For perspective, Willie Pless, the all-time career tackles leader dating back to 1987 when the data was first applicable, finished his career with 1,241 tackles in 217 games, an average of 5.72 tackles per game. With a career-pace of 5.67 tackles per game, Singleton would need 219 career games to break the all-time record (he’s played 51 thus far).
However, if you take out his rookie season, Singleton has averaged 6.79 tackles per game over the last two years. If he can sustain that rate, he would break Pless’ record in 140 more games — the equivalent of eight more healthy seasons, leaving room for a few minor injuries. Lofty, but at the age of just 24, still possible.
Singleton also has a chance to break the record for the most defensive tackles in the first three seasons of a career. Barrin Simpson holds the current mark, recording 299 tackles from 2001 to 2003 with the BC Lions. Singleton sits at 289, leaving him 11 shy of breaking the record.

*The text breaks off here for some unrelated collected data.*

Neural-network predictions for real and hypothetical materials:

Within ML-HSE06 with spin–orbit coupling, InP$_{0.875}$As$_{0.125}$/In$_{0.3125}$Ga$_{0.6875}$As$_{0.8125}$P$_{0.1875}$ on MgS(110) (remark: this method failed a lab check) is found to have a valence band offset of InAs$_{0.125}$P$_{0.875}$ with respect to In$_{0.3125}$Ga$_{0.6875}$As$_{0.8125}$P$_{0.1875}$ of -0.19 eV.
A fitted model's guesses for real and hypothetical materials (not first-principles results):

Sc18Ga2Ge3C3Se6 [P1] by ML-r2SCAN meta-GGA → predicted E_g 0.00 eV
a-Si₀.₆₅B₀.₃₁K₀.₀₄O₁.₇₈₅ by ML-r2SCAN+rVV10 (remark: a learned potential made the glass) → energy of formation ΔE_f -2.84 eV atom⁻¹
Surrogate-model predictions (not simulated directly).

[ML-r2SCAN+rVV10] Rb3GdHo2Te6 (C2/m), Gd and Ho on each other's sites, charge: 0: formation energy of a close antisite pair = -0.05 eV
[ML-HSE06] CuAg3Au2 (P-1): estimated bandgap energy = 0.00 eV
[ML-HSE06] InGaSn2P4 (I-4): estimated bandgap energy = 0.66 eV
[ML-r2SCAN] In2NiIr2P (Cmcm), neutral vacancy on the In sublattice, In-rich chemical potentials: E_form = 2.19 eV
[an ML model of the study of a defect (r2SCAN, against HSE06's band edges)] Zr4O5N2 (Cm), Zr vacancy (remark: further charges may be stable): defect formation energy E_f (EF at midgap, most favorable chemical potentials) = 6.11 eV
[ML-r2SCAN] ordered LiGa0.5Al0.5O2 (Pmn2_1): me* = 0.45 m₀
[ML-r2SCAN+rVV10] calcium(111) bonded to alumina(01−12) (corundum structure) (remark: this method failed a lab check): interfacial cleavage energy = 1.46 J/m^2
[ML-r2SCAN+rVV10] Na(O2)2 (P1) (remark: without LO-TO splitting): maximum zone-center phonon frequency (no LO-TO splitting) = 1413 1/cm
[ML-HSE06] CrAsS (Pca2_1), F on the S site (remark: further charges may be stable): E(+/0) - E_VBM = 1.00 eV
[ML-r2SCAN+U] Tl3Mn3Ti2O10 (P-1), neutral O vacancy, O-rich: E_form = 3.52 eV
[ML-r2SCAN+U] CeAl2AmO6 (Imm2): bulk elastic modulus = 204 GPa
[ML-r2SCAN] (0001)-oriented Sc4TiTaMo4C10 surface (P-3m1): surface energy γ = 2.78 J/m^2
[ML-r2SCAN+rVV10] amorphous Zr84B16 oxynitride with 55% N (remark: a learned potential made the glass): material density = 5.27 g/cm3
[ML-r2SCAN] amorphous 55.3SiO2·38.3HfO2·6.4Ta2O5 (remark: a learned potential made the glass): total dielectric constant (electronic + ionic) = 8.4
[ML-r2SCAN] BaSr2MgSi2O8 (P-3m1), neutral vacancy on the Si sublattice, Si-rich chemical potentials: E_form = 13.43 eV
[ML-r2SCAN+rVV10 with HSE06 band edges] monoclinic zirconium triselenide (001) on top of cubic calcium oxide (100), fit 2: VBO (ZrSe3 − CaO) = 0.07 eV
[ML-r2SCAN+rVV10] C14H8N2O4 (Pc): bulk elastic modulus = 16.1 GPa
[ML-r2SCAN] (001)-oriented SmAg2Ge2 surface (I4/mmm): E_vac − EF = 3.88 eV
[ML-r2SCAN+U+rVV10] CdMg2O3 (P4/nmm): bulk elastic modulus = 160 GPa
[ML-r2SCAN] YZr12Ga2S24 (Pmm2): enthalpy of formation = -1.76 eV atom⁻¹
[ML-r2SCAN] gallium nitride (10-10)/VCoSi interface: interfacial energy γ = 2.47 J/m^2
[ML-r2SCAN] (110)-oriented MgGa surface (I4_1/a): surface energy γ = 0.71 J/m^2
[ML-r2SCAN] (101)-oriented Hf2ReCu3 surface (Pmmn): E_vac − EF = 3.88 eV
[ML-r2SCAN with HSE06 band edges] Ta on 3C-SiC(110) (remark: this method failed a lab check): electron barrier height = 0.33 eV
[ML-r2SCAN] amorphous Hf63La24Sr13 oxide (remark: a learned potential made the glass): total dielectric constant (electronic + ionic) = 19.4
[ML-r2SCAN] Rb7K5O6 (Amm2): ion-clamped dielectric constant = 3.16
[ML-r2SCAN with HSE06's shift] amorphous 66.2TeO2·25.3Ta2O5·4.5Ga2O3·3.9TiO2 (remark: a learned potential made the glass; this method failed a lab check): estimated Tauc gap = 3.91 eV
[ML-r2SCAN] CuGa2Au3 (P6/mmm): free-carrier plasma frequency = 6.90 eV
[ML-r2SCAN+U and HSE06] CoCaVO4 (Cmcm): ion-clamped dielectric constant = 4.22
[ML-r2SCAN+rVV10] C22H20N6O10Zn (P-1): estimated bandgap energy = 2.54 eV
[ML-r2SCAN+rVV10] gold(111) bonded to germanium dioxide (110) (rutile structure) (remark: this method failed a lab check): interfacial cleavage energy = 0.73 J/m^2
[ML-r2SCAN] Sc3Ti6In2N6 (P3m1): estimated bandgap energy = 0.00 eV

Estimates from a network trained on simulations for real and hypothetical materials (not first-principles results).

compound & theory & remark & Schottky barrier to the conduction band [eV] \\
\hline
cubic ScSb(100)/cubic PbS(110) contact & ML-r²SCAN+rVV10 with HSE06 band edges & this method failed a lab check & -0.28 \\
CsCl-type YAg(110)/hexagonal Na$_3$P(10$\bar{1}$0) contact & ML-r²SCAN+rVV10 with HSE06 band edges & this method failed a lab check & -0.24 \\
cubic YSe(100)/tetragonal Cu$_2$CdSnS$_4$(103) contact & ML-r²SCAN+rVV10 with HSE06 band edges & this method failed a lab check & 0.23 \\
cubic TbHg(100)/rhombohedral NaLuS$_2$(10$\bar{1}$4) contact & ML-r²SCAN+rVV10 with HSE06 band edges & this method failed a lab check; 4f levels left out & 0.24 \\
orthorhombic BaPd(010)/orthorhombic PdSe$_2$(001) contact & ML-r²SCAN+rVV10 with HSE06 band edges & this method failed a lab check & 0.22 \\
P6/mmm HfB2(10-11) on R-3 In6WO12(11-20) & ML-r²SCAN+rVV10 with HSE06 band edges & this method failed a lab check & 0.23 \\
orthorhombic YSi(111)/cubic SrO(100) contact & ML-r²SCAN+rVV10 with HSE06 band edges & this method failed a lab check & 1.14 \\
P-Ti$_3$AlC(100)/orthorhombic Bi$_2$SiO$_5$(100) contact & ML-r²SCAN+rVV10 with HSE06 band edges & this method failed a lab check & 1.10 \\
Cu2SnTe3 (121)/RbLaS2 (10-14) Schottky contact & ML-r²SCAN+rVV10 with HSE06 band edges & this method failed a lab check & 1.60 \\
orthorhombic TiSi(110)/cubic Ar(110) contact & ML-r²SCAN+rVV10 with HSE06 band edges & this method failed a lab check & 3.25 \\
I4/mcm CuAl2(101) on F-43m GaAs(100) & ML-r²SCAN+rVV10 with HSE06 band edges & this method failed a lab check & 0.89 \\
cubic TiW(100) [bcc (100)]/rhombohedral MgCN$_2$(01$\bar{1}$2) contact & ML-r²SCAN+rVV10 with HSE06 band edges & this method failed a lab check & 1.61 \\
tetragonal Sr$_2$Nb$_5$O$_9$(001)/tetragonal WO$_3$(001) contact & ML-r²SCAN+rVV10 with HSE06 band edges & this method failed a lab check & -0.71 \\
hexagonal Mg(10$\bar{1}$1)/cubic RuSi(110) contact & ML-r²SCAN+rVV10 with HSE06 band edges & this method failed a lab check & 0.37 \\
fcc Cu(111)/cubic Rb$_2$SnCl$_6$(111) contact & ML-r²SCAN+rVV10 with HSE06 band edges & this method failed a lab check & 0.32 \\
P63/m Ti3Se4(11-20) on P-3m1 Pd3P2S8(0001) & ML-r²SCAN+rVV10 with HSE06 band edges & this method failed a lab check & 0.58 \\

In any case, the Stamps linebacker has been remarkably consistent this season, reaching double-digits in tackles only once (a season-high 11 tackles in Week 12 vs. the Eskimos) but never failing to record four or more tackles in a game. He’s hit five-plus tackles in every game but one.
Meanwhile, should he break 120 tackles for the second consecutive season, Singleton would become only the second player in history to do so, joining current Lions linebacker Solomon Elimimian. Elimimian, who had 129 tackles in 2016 before breaking the CFL’s single-season tackles record with 144 the following year.
Suffice to say, with names like Elimimian and Simpson, Alex Singleton is in pretty good company for just his third year in the CFL, and the arrow is only pointing up.